CHEFS should stay in their kitchens and keep off our TV screens. That was the uncompromising message from last week's Channel 4 documentary Without Walls, entitled J'accuse. That statement, like most of the programme, was utter rubbish.

Why on earth should chefs be confined to their kitchens when there is an almost insatiable demand for their presence on food programmes? The documentary seemed hell-bent on destroying the reputations of a number of chefs and in the process denigrated an entire profession.

There was also an irony to the documentary, not intended by its makers, in that chefs were told not to be pompous and pretentious by a group of journalists who were pompous, pretentious and condescending in equal measure.

A more sinister side to the programme was the way the views of some industry experts were manipulated. Egon Ronay says taped interviews with him were used by the producer to make him appear to contradict or condemn persons whom he holds in high regard.

"I am incensed that the names of the Roux brothers and Anton Mosimann were not mentioned to me at the outset. I hold all three in the highest esteem… the programme implied differently," he said. As a result, Mr Ronay is calling for strict ground rules to prevent the abuse of editorial freedom by some TV documentary makers.

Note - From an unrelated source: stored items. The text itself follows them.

DFT results

According to r2SCAN meta-GGA, TaVW4 (P4/mmm) (remark: metallic, and in good metals electrons carry most of the heat) has a B/G of 2.34, a longitudinal wave speed cL of 5.07 km/s, a transverse sound velocity of 2.65 km/s, a mean sound velocity vm of 2.96 km/s, a θ_Debye of 352 K and a minimum lattice thermal conductivity of 0.92 W/m-K.
According to r2SCAN+U, Pb₂Mn₂CrO₉ (P1̄, #2) has a Nv at room temperature of 2.4e+20 cm⁻³, an E(VB) − E(VB−1) in the spin channel of the valence-band maximum of 0.26 eV and an energy distance to the opposite-spin VBM of 0.37 eV.
According to r2SCAN meta-GGA, Na₂PbV₂O₇ (R32, #155) has an electron effective mass in the ab plane of 6.7 m_e and a me*[001] of 4.2 m_e.
At the r2SCAN meta-GGA level, Ca3Al2Sn4 (C2/m) shows an absorption cross section per unit volume of a small sphere in water from 400 to 700 nm of 9.9 μm²/μm³ and an absorption cross section per unit volume of a small sphere in water from 700 to 1350 nm of 2.8 μm²/μm³.
At the r2SCAN meta-GGA level, Gd2YMg3AuGa2 (Amm2) shows an average partial charge on gadolinium by Bader partitioning of 1.35 e, an average partial charge on yttrium by Bader partitioning of 1.55 e, an average partial charge on magnesium by Bader partitioning of 1.38 e, an average partial charge on gold by Bader partitioning of -3.36 e and an average partial charge on gallium by Bader partitioning of -2.51 e.
According to r2SCAN meta-GGA, Sc₂ZnAl₂ (C2/m, #12) has a shear modulus of 43.1 GPa, an E-modulus of 110 GPa, a Poisson's ratio ν of 0.27, a D_calc of 3.64 g/cm³, a B of 77.8 GPa and a universal anisotropy index A^U of 2.3.
According to r2SCAN meta-GGA, Hf₄ZrTi₃ (Pmm2, #25) has a Fermi-level DOS projected onto Hf 5d orbitals (per eV per Hf atom) of 0.72, a Fermi-level DOS projected onto Zr 4d orbitals (per eV per Zr atom) of 0.70 and a Fermi-level DOS projected onto Ti 3d orbitals (per eV per Ti atom) of 0.99.
According to r2SCAN meta-GGA, Sr₃Zn₂Al₉ (Immm, #71) has an average partial charge on strontium by Bader partitioning of 1.25 e, an average partial charge on zinc by Bader partitioning of -0.75 e and an average partial charge on aluminum by Bader partitioning of -0.25 e.
At the r2SCAN meta-GGA level, Mn₂IrS₄ (P4₁22, #91) (remark: With all its spins parallel, the crystal lies 46 meV per spin above this order in r2SCAN, which is far more than in the model. So its spins don't follow the model, and none of these values can be relied on) shows a Curie-Weiss temperature θCW of -178 K.
According to r2SCAN meta-GGA, SrPdZn (P-6m2) has an absorption cross section per unit volume of a small sphere in water from 400 to 700 nm of 28 μm²/μm³ and an absorption cross section per unit volume of a small sphere in water from 700 to 1350 nm of 9.5 μm²/μm³.
According to r2SCAN+rVV10, K₂PaBr₂Cl₄ (I4/mmm, #139) has an E(VB) − E(VB−1) in the spin channel of the valence-band maximum of 2.81 eV and an energy distance to the opposite-spin VBM of 2.84 eV.
At the r2SCAN meta-GGA level, Rb₅Ni₂O₄ (P1̄, #2) shows an average partial charge on rubidium by Bader partitioning of 0.79 e, an average partial charge on nickel by Bader partitioning of 0.59 e and an average partial charge on oxygen by Bader partitioning of -1.29 e.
Within transition-state theory on rev-vdW-DF2//r2SCAN+rVV10, bis(tert-butylimido)bis(dimethylamido)molybdenum adsorbed on a full inhibitor layer of aniline (bound by aniline + OH* → C6H6N* + H2O; 4.5 per nm²), less one molecule per cell, on amorphous Al2O3 with 7.2 OH per nm² (1.11 nm² cell) (remark: not checked against measurements; crowded by its periodic images; one patch of a glass that a learned potential made; the slab has a lower form; with estimated vibrations) is found to have a log10 of the rate constant of molecular desorption in s⁻¹ (150 °C) of 12.2.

Q: What does hybrid DFT (HSE06) give for Ba3SeTe2 in P-3m1?
A: The lattice constant a is 4.878 Å, the cell parameter along the c axis is 11.99 Å, the mass per unit volume is 5.016 g/cc, the mean nearest-neighbour distance is 3.432 Å and the Ba–neighbour distance averaged over the 6 closest atoms is 3.454 Å.

Q: What does DFT (r2SCAN) give for Au1 H3 Ti3 in #223?
A: The lattice constant a is 5.269 Å.

Q: What does DFT (r2SCAN) give for Ge1 Ni2 Sr1 in #166?
A: The lattice constant a is 4.096 Å, the cell parameter along the c axis is 15.72 Å, the mass per unit volume is 6.057 g/cc, the mean nearest-neighbour distance is 2.530 Å and the shortest interatomic distance d_min is 2.388 Å.

Q: What does DFT (r2SCAN) give for Zr2V3Ru in P63/mmc?
A: The lattice constant a is 5.281 Å and the cell parameter along the c axis is 8.184 Å.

It is always easy to criticise people in the limelight. But it has to be remembered that it is they, along with a new generation of chefs with a lower profile, who have done so much to raise standards of cuisine in UK restaurants.

Everyone attending the Chef Conference in London on Monday was left in no doubt of the skills and commitment of chefs and how much has changed over the past decade. The quality and choice available to restaurant goers, whatever part of the country they live, has never been better.

Derek Cooper, who presents BBC Radio Four's Food Programme, told the conference: "We have an army of outstanding native chefs who have proved that it is possible to produce fresh, seasonal food of the highest quality."

Of course, not all chefs are perfect and a tiny minority do not perhaps always behave as they should when the cameras are on them. But most have done an outstanding job in raising awareness of good cuisine. That is a fact, but a fact completely ignored by the shabby and tacky programme J'accuse.